Domestic problems are dragging down China's telecoms market, which may see its growth momentum slow down this year.
The major problem is the unstable situation following the break-up of China Telecom into two companies, industry insiders said.

The split of China Telecom, the country's dominant fixed-line telecoms carrier, was announced late last year, and since then the company has virtually stopped investing in projects.

The company used to be the biggest buyer of telecoms equipment and contributed greatly to the rapidly expanding revenues of vendors including Nortel Networks, Lucent and Cisco.

Since the announcement of the split, China Telecom has signed practically no new contracts.

China Telecom and China Netcom, the two new carriers expected to operate in the south and north respectively after the split, were scheduled to start competitive operations around mid-February.

But many internal problems emerged during the split-up of assets, and the two have postponed their launch again and again. According to sources from the Ministry of Information Industry (MII), the launch date has been postponed one more time to May.

Busy dividing assets, the two firms have been left with no time or energy to introduce new services and attract more customers, and this stagnant situation may significantly drag down the growth rate of the fixed-line business, industry insiders said.

In the mobile sector, China Mobile and China Unicom also have showed signs of deceleration.

China's mobile phone penetration rate reached 11 per cent with 155.85 million users in February, making attracting new customers more and more difficult.

Over half of the new customers tend to buy pre-paid services to better control their spending. These pre-paid customers are regarded as "low-end" consumers and bring in lower revenues for operators than contract users.

"The mobile phone penetration rate has reached a relatively stable level. Without breaking out preferential conditions, like charge cuts, the carriers can hardly retain their previous high rates of new customers," said Zhang Xinzhu, a telecoms researcher with the Chinese Academy of Social Sciences.

Besides facing the difficulty of attracting new customers, the two also have been mired with technology development problems.

China Mobile, which earlier promised to introduce the 2.5 generation (2.5G) service called GPRS (general packet radio service), showed hesitation as the trial operation last year did not receive a strong market response.

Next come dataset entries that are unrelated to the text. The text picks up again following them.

First-principles data

With DFT (r2SCAN), we obtain for a Va_Ni⁰ center (site 2 of 3) in Y2Ni4Ga3Si (space group P-4m2, #115) (30-site supercell) a DOS within ~0.4 eV of EF of 0.564 states/eV per atom.
With DFT-PBEsol, we obtain for Co4Se3S5 (space group R3) a DOS within ~0.4 eV of EF of 0.727 states/eV per atom and a CoS2–CoSe2 mixing energy (Pa-3 endmembers as reference) of 19.16 meV per atom.
Calculations on a Hf_Y center (site 1 of 2) in YSi3 (space group I4/mmm, #139) (25% Hf-doped) with r²SCAN+SOC yield a DOS within ~0.4 eV of EF of 0.388 states/eV per atom.
With DFT-PBEsol, we obtain for a neutral H interstitial in USiS (space group P4/nmm) (24-atom cell) a DOS within ~0.4 eV of EF of 1.536 states/eV per atom, an electron spin polarization in an energy window around EF of 52.83 %, a total magnetic moment per cell of 14.01 μ_B and a maximum local spin moment of 1.438 μ_B.
Calculations on a Va_C⁰ center in Hf3GaC (space group Cmcm, #63) (30-site supercell) with hybrid DFT (HSE06) yield a DOS within ~0.4 eV of EF of 0.426 states/eV per atom.
Calculations on a La_Sr center (site 1 of 2) in Sr2Cu (space group Pnma, #62) (1/16 substitution) with OFR2 yield a DOS within ~0.4 eV of EF of 0.931 states/eV per atom.
With hybrid DFT (HSE06), we obtain for a Va_Ce⁰ center in CeRu2P2 (space group I4/mmm, #139) (25-site supercell) a DOS within ~0.4 eV of EF of 0.288 states/eV per atom, an electron spin polarization in an energy window around EF of 0.87 %, a total magnetic moment per cell of 3.656 μ_B and a maximum local spin moment of 0.945 μ_B.
Calculations on Ti substituting for Zr in Zr2Ni2Au (space group P4/mbm) (1 in 12) with DFT (r2SCAN) yield a DOS within ~0.4 eV of EF of 0.671 states/eV per atom.
Calculations on NbMoS2Se2 (space group P-6m2, #187) with DFT (LDA) yield a DOS within ~0.4 eV of EF of 0.473 states/eV per atom.
With DFT-PBEsol, we obtain for a Sb_Co center in dicobalt boride (Co2B) (space group I4/mcm, #140) (1/16 substitution) a DOS within ~0.4 eV of EF of 0.957 states/eV per atom, an electron spin polarization in an energy window around EF of -41.79 % and a maximum local spin moment of 1.244 μ_B.
Calculations on Ta2Si (space group I4/mcm) with v2-sregTM yield a DOS within ~0.4 eV of EF of 0.572 states/eV per atom.
With HISS, we obtain for Pt2NiAl3 (space group R3m, #160) a DOS within ~0.4 eV of EF of 0.331 states/eV per atom.
Calculations on Ca2MgCoS4 (space group Pmm2, #25) with GAM yield a DOS within ~0.4 eV of EF of 0.506 states/eV per atom, an electron spin polarization in an energy window around EF of -75.99 % and a maximum local spin moment of 1.912 μ_B.
Calculations on a Va_Mo⁰ center in W3Mo2GeSi9 (space group Fmm2, #42) (45-site supercell) with HSE12s yield a DOS within ~0.4 eV of EF of 0.091 states/eV per atom.
Calculations on an Ir_Ru⁰ center (site 1 of 2) in Ru2IrCuAl4 (space group P4/mmm, #123) (32-site supercell) with DFT-PBEsol yield a DOS within ~0.4 eV of EF of 0.292 states/eV per atom.
Calculations on Mn substituting for Mo in TiTaWMo (space group F-43m) (1 in 8) with DFT-PBEsol yield a DOS within ~0.4 eV of EF of 1.132 states/eV per atom.
With DFT-PBEsol, we obtain for a Pb_Fe center in B2 CoFe (space group Pm-3m, #221) (1/16 substitution) a DOS within ~0.4 eV of EF of 0.876 states/eV per atom, an electron spin polarization in an energy window around EF of -61.75 %, a total magnetic moment per cell of 67.5 μ_B and a maximum local spin moment of 2.737 μ_B.
With DFT (r2SCAN), we obtain for Ca substituting for Pd in TaPd (space group P4/nmm) (1 in 16) a DOS within ~0.4 eV of EF of 0.690 states/eV per atom.
With optB88-vdW, we obtain for Sn substituting for P in MgIn2P2 (space group P63/mmc) (1 in 16) a DOS within ~0.4 eV of EF of 0.153 states/eV per atom.
With TM, we obtain for Hf substituting for Ti in Ti2PS2 (space group R-3m) (1 in 14) a DOS within ~0.4 eV of EF of 0.428 states/eV per atom.
With OFR2, we obtain for WPt3Ag2 (space group P4/mmm, #123) a DOS within ~0.4 eV of EF of 0.612 states/eV per atom.
Calculations on a Va_Ba⁰ center in BaCu2P2 (space group P4/nmm, #129) (30-site supercell) with DFT-PBEsol yield a DOS within ~0.4 eV of EF of 0.404 states/eV per atom.
With MGGAC, we obtain for PtPdGe (space group P4/nmm, #129) a DOS within ~0.4 eV of EF of 0.209 states/eV per atom.
Calculations on Cr12FeRu2 (space group I4/m, #87) with DFT-PBEsol yield a DOS within ~0.4 eV of EF of 1.106 states/eV per atom, an electron spin polarization in an energy window around EF of 3.18 %, a maximum local spin moment of 1.284 μ_B and a Cr4Ru–Cr4Fe mixing energy (I4/m endmembers as reference) of 0.645 meV per atom.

Calculations on AuMg2Ac (Cmcm) with r2SCAN yield an average Bader volume of Ac of 31.6 Å3, an average Bader volume of Mg of 13.7 Å3 and an average Bader volume of Au of 46.2 Å3. Calculations on Pb3Cs4Cl10 (I4/mmm) with r2SCAN+rVV10 yield an average Bader volume of Cs of 42.1 Å3, an average Bader volume of Pb of 22.6 Å3 and an average Bader volume of Cl of 36.4 Å3. With r2SCAN+rVV10, we obtain for Mg(H2PO4)2·2H2O (P21/c) an average Bader volume of Mg of 4.7 Å3, an average Bader volume of H of 1.4 Å3, an average Bader volume of P of 2.8 Å3 and an average Bader volume of O of 16.1 Å3. With r2SCAN, we obtain for Cu3Ni (R-3m) an average Bader volume of Ni of 11.4 Å3 and an average Bader volume of Cu of 11.1 Å3. Calculations on Zn4PdNi2 (I4/mmm) with r2SCAN yield an average Bader volume of Ni of 13.3 Å3, an average Bader volume of Pd of 17.2 Å3 and an average Bader volume of Zn of 13.1 Å3. With r2SCAN+rVV10, we obtain for AuBa4I2Cl (P2/m) an average Bader volume of Ba of 31.5 Å3, an average Bader volume of Au of 49.4 Å3, an average Bader volume of I of 51.7 Å3 and an average Bader volume of Cl of 33.1 Å3. Calculations on Ba2MgIn7 (P-4m2) with r2SCAN yield an average Bader volume of Ba of 30.1 Å3, an average Bader volume of Mg of 10.0 Å3 and an average Bader volume of In of 32.5 Å3. Calculations on Zn2Ba2GeSi (P4mm) with r2SCAN yield an average Bader volume of Ba of 30.1 Å3, an average Bader volume of Zn of 16.7 Å3, an average Bader volume of Ge of 31.7 Å3 and an average Bader volume of Si of 31.2 Å3. With r2SCAN+rVV10, we obtain for C7H8O4 (P21/c) an average Bader volume of C of 7.2 Å3, an average Bader volume of H of 6.6 Å3 and an average Bader volume of O of 15.6 Å3. With r2SCAN, we obtain for RbTiO(AsO4) (Pna21) an average Bader volume of Rb of 26.0 Å3, an average Bader volume of Ti of 7.0 Å3, an average Bader volume of As of 7.7 Å3 and an average Bader volume of O of 15.5 Å3. Calculations on Na2Li3AuO4 (C2/m) with r2SCAN yield an average Bader volume of Na of 8.5 Å3, an average Bader volume of Li of 3.3 Å3, an average Bader volume of Au of 23.4 Å3 and an average Bader volume of O of 16.9 Å3. With r2SCAN, we obtain for Ag2CaF5 (Pbcn) an average Bader volume of Ag of 18.0 Å3, an average Bader volume of Ca of 11.5 Å3 and an average Bader volume of F of 14.9 Å3. With r2SCAN+rVV10, we obtain for Au4Ba3Sb2 (C2/m) an average Bader volume of Ba of 26.9 Å3, an average Bader volume of Au of 29.9 Å3 and an average Bader volume of Sb of 33.7 Å3. Calculations on Sr2InGa2 (C2/m) with r2SCAN yield an average Bader volume of Sr of 21.9 Å3, an average Bader volume of In of 31.7 Å3 and an average Bader volume of Ga of 33.1 Å3. Calculations on Sn3AlCa4 (Pmm2) with r2SCAN yield an average Bader volume of Ca of 16.3 Å3, an average Bader volume of Al of 36.6 Å3 and an average Bader volume of Sn of 45.8 Å3. With r2SCAN, we obtain for Pt3Hf2Sc (Pmmn) an average Bader volume of Sc of 10.5 Å3, an average Bader volume of Hf of 12.9 Å3 and an average Bader volume of Pt of 25.0 Å3. With r2SCAN, we obtain for SrMgSn (Pnma) an average Bader volume of Sr of 21.8 Å3, an average Bader volume of Mg of 9.4 Å3 and an average Bader volume of Sn of 57.7 Å3. With r2SCAN, we obtain for HfCrMn (Pm) an average Bader volume of Hf of 15.7 Å3, an average Bader volume of Cr of 15.7 Å3 and an average Bader volume of Mn of 16.3 Å3. Calculations on Ba2Au3In5 (Ibam) with r2SCAN yield an average Bader volume of Ba of 28.0 Å3, an average Bader volume of Au of 29.9 Å3 and an average Bader volume of In of 25.0 Å3. With r2SCAN+rVV10, we obtain for PtKCsSe2 (Imm2) an average Bader volume of Cs of 34.1 Å3, an average Bader volume of K of 23.0 Å3, an average Bader volume of Pt of 25.8 Å3 and an average Bader volume of Se of 32.2 Å3. Calculations on ScTi5 (P-62m) with r2SCAN yield an average Bader volume of Sc of 12.8 Å3 and an average Bader volume of Ti of 19.3 Å3. With r2SCAN, we obtain for AlCr2B2 MAB phase an average Bader volume of Cr of 10.7 Å3, an average Bader volume of Al of 7.1 Å3 and an average Bader volume of B of 9.2 Å3. Calculations on AgPt3Pd12 (P4/mmm) with r2SCAN yield an average Bader volume of Pd of 14.7 Å3, an average Bader volume of Pt of 16.9 Å3 and an average Bader volume of Ag of 14.9 Å3. Calculations on Y5Ge2Sb2 (Cmce) with r2SCAN+rVV10 yield an average Bader volume of Y of 17.2 Å3, an average Bader volume of Ge of 32.6 Å3 and an average Bader volume of Sb of 42.4 Å3.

And China Unicom is worrying over its CDMA (code division multiple access), a newly launched nationwide network which also received lukewarm market response.

As the bulk of Chinese customers have become subscribers of GSM (global system for mobile communications) - a technological counterpart of CDMA but enjoys a much larger user base worldwide - Unicom is taking a risky gamble on its CDMA network, experts said.

Unicom's CDMA network, which swallowed at least 24 billion yuan (US$2.9 billion) in the first phase of construction, attracted only 650,000 users between January and March.